▶ [REQUIRED ACTION]: Restate verbatim the span of lines below between the line with "1.22 eV | - |" and the line with "1.12 J/m2 | - |", including those two lines, and only that span.

* * *

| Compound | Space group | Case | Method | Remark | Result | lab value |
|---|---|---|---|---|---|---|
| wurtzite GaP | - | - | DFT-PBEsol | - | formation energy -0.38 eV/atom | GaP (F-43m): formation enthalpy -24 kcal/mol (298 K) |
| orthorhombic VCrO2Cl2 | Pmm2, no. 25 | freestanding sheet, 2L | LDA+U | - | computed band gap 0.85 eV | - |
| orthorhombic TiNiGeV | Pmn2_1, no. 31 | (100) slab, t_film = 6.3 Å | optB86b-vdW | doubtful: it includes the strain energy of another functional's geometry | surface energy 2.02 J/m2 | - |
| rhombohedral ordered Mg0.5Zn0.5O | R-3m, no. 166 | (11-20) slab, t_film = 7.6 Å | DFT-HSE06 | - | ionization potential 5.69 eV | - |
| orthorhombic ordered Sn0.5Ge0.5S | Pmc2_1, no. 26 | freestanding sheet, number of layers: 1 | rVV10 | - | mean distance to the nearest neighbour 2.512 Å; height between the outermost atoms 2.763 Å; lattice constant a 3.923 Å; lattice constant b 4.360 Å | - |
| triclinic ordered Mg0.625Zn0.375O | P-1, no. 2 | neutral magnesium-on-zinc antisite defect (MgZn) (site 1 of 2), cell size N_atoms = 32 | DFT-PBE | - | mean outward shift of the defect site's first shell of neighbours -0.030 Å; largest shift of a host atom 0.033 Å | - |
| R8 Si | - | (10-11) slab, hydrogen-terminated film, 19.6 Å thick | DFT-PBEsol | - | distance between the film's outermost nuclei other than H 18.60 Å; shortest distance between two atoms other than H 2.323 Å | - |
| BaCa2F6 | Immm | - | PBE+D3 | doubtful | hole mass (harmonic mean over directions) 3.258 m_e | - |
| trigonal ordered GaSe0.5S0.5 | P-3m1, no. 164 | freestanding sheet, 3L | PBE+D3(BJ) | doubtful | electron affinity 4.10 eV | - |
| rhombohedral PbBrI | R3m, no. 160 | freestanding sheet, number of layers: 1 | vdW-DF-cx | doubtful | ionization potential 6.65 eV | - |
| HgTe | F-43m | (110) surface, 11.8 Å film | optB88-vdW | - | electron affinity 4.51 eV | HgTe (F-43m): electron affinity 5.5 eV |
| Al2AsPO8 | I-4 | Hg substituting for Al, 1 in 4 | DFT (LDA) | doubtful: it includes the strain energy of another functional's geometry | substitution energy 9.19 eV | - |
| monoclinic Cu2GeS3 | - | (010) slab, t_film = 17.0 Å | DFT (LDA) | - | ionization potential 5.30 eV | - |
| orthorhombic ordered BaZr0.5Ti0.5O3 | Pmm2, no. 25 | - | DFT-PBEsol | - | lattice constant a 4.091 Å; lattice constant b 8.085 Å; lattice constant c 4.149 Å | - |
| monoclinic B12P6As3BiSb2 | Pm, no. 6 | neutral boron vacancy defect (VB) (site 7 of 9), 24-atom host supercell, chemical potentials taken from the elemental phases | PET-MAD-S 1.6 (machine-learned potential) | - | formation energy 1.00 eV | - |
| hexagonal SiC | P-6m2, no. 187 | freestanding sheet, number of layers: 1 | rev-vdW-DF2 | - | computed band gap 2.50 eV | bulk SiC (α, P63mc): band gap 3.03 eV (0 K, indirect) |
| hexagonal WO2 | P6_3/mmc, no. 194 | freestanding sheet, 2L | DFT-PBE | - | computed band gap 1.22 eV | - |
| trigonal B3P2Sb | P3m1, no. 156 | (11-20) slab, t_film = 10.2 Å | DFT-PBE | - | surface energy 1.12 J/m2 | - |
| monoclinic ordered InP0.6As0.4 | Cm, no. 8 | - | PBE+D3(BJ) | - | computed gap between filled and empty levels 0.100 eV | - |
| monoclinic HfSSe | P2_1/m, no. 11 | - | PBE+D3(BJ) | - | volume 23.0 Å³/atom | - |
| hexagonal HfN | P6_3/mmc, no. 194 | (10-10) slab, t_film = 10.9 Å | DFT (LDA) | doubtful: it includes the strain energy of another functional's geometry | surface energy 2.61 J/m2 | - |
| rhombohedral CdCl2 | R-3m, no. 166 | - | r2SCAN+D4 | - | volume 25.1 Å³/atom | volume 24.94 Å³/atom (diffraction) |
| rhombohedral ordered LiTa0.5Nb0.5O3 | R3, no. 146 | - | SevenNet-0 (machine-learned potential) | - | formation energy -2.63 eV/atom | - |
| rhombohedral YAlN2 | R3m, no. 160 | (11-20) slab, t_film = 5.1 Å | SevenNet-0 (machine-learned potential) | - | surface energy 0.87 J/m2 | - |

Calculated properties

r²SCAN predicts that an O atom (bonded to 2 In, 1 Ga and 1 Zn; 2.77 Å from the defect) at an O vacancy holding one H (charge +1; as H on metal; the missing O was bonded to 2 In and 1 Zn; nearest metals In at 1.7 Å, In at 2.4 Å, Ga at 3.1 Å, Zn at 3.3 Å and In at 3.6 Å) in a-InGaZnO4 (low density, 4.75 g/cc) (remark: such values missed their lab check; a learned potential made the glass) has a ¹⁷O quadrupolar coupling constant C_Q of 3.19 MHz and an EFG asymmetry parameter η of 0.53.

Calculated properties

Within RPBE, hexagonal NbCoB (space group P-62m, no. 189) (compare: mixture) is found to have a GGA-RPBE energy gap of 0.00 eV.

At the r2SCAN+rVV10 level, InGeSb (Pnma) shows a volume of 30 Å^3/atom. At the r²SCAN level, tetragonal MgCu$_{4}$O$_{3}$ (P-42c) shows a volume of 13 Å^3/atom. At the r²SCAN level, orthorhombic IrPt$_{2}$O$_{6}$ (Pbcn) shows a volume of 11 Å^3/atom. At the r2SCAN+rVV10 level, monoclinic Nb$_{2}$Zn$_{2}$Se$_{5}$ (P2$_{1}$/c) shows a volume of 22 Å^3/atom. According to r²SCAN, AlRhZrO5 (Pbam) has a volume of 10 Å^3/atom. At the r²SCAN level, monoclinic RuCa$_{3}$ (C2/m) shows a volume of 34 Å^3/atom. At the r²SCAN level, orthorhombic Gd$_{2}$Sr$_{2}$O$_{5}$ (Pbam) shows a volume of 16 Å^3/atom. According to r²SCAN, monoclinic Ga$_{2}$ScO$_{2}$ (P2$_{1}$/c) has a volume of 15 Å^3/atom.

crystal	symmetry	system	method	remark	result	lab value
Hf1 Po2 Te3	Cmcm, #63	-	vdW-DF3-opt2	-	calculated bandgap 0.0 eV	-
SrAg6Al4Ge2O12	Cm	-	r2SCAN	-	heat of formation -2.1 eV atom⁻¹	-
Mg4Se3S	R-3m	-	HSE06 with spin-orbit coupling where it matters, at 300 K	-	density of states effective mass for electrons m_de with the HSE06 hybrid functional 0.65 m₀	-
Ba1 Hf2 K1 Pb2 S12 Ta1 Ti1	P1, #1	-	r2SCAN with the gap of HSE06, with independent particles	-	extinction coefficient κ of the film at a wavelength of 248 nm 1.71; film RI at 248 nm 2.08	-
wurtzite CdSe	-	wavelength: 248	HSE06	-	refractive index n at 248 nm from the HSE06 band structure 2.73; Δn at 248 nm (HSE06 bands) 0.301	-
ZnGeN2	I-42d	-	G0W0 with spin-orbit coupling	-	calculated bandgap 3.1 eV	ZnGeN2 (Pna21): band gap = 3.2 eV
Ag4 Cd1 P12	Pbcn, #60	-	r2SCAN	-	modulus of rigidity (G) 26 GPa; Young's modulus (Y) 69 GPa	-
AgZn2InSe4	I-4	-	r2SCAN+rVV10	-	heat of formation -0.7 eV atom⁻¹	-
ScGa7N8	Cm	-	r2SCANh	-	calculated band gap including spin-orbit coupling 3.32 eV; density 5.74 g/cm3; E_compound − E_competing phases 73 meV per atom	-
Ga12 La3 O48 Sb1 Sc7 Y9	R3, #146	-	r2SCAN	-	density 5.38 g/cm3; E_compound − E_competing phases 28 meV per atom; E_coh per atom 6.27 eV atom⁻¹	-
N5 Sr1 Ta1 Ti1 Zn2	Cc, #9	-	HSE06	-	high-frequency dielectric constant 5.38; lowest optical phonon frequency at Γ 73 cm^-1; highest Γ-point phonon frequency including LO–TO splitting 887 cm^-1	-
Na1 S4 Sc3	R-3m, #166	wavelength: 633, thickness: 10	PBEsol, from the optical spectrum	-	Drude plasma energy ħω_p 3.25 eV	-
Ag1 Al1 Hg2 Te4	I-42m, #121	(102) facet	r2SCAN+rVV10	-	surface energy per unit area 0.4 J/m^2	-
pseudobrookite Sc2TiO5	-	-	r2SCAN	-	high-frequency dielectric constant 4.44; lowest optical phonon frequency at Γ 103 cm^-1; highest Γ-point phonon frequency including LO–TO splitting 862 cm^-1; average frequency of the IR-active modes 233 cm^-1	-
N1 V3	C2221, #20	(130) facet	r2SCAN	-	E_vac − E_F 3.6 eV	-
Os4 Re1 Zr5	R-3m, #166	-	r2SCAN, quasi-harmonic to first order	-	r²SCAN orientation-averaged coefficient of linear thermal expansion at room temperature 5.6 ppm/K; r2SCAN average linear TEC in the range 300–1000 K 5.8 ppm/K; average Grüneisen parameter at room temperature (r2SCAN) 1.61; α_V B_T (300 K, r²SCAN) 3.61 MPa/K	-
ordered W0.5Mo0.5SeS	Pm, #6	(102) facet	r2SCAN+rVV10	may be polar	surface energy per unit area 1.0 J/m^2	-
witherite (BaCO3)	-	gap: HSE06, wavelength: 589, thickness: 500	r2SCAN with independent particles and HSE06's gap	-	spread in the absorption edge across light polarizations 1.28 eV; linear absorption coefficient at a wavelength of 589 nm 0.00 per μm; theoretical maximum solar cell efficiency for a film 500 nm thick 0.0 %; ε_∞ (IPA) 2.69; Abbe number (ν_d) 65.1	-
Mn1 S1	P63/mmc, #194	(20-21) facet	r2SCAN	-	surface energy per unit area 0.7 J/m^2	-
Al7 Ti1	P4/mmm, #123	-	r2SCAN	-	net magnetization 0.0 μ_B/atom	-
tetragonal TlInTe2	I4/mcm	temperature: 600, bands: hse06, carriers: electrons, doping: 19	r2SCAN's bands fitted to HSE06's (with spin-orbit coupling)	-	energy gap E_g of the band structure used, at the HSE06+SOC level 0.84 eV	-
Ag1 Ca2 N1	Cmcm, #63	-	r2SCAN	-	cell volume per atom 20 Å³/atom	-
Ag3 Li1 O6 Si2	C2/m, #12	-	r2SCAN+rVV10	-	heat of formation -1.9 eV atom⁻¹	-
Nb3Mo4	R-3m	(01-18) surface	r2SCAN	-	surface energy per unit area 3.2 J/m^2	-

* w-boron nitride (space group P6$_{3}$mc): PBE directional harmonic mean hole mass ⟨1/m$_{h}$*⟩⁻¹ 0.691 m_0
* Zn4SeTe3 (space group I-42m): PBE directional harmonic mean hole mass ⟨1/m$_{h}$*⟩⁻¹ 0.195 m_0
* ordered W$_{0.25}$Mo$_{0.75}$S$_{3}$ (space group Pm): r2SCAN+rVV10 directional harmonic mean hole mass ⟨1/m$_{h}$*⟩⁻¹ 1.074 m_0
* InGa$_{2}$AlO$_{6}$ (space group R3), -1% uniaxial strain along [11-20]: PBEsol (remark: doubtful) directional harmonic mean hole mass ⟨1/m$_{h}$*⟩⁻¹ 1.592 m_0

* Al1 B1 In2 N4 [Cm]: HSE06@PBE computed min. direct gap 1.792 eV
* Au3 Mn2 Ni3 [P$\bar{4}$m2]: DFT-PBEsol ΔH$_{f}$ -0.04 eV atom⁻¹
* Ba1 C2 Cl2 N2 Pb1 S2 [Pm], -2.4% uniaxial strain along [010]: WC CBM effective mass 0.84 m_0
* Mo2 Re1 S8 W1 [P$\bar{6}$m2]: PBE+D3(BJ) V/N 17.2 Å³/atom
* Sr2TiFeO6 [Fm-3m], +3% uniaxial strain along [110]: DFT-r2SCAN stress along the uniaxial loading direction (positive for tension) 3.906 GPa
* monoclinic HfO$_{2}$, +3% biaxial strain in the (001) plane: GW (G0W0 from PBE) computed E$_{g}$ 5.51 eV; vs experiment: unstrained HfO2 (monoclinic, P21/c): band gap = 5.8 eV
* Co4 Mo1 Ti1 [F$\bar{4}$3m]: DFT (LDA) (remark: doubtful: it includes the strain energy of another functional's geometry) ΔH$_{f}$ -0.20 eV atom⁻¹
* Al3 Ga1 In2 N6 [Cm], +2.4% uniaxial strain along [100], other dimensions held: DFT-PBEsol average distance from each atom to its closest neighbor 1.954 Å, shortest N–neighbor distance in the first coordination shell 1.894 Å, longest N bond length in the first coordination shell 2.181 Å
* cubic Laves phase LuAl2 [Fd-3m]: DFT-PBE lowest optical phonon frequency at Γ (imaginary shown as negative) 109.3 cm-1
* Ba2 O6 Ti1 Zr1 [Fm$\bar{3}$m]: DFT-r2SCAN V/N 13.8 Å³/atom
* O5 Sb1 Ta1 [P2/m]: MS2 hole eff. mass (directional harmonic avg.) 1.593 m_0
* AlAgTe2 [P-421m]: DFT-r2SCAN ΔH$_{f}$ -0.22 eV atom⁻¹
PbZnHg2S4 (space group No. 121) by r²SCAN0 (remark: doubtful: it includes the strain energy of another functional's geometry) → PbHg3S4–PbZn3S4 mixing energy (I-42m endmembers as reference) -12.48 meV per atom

* * *

▶ [OUTPUT BELOW]:
| hexagonal WO2 | P6_3/mmc, no. 194 | freestanding sheet, 2L | DFT-PBE | - | computed band gap 1.22 eV | - |
| trigonal B3P2Sb | P3m1, no. 156 | (11-20) slab, t_film = 10.2 Å | DFT-PBE | - | surface energy 1.12 J/m2 | - |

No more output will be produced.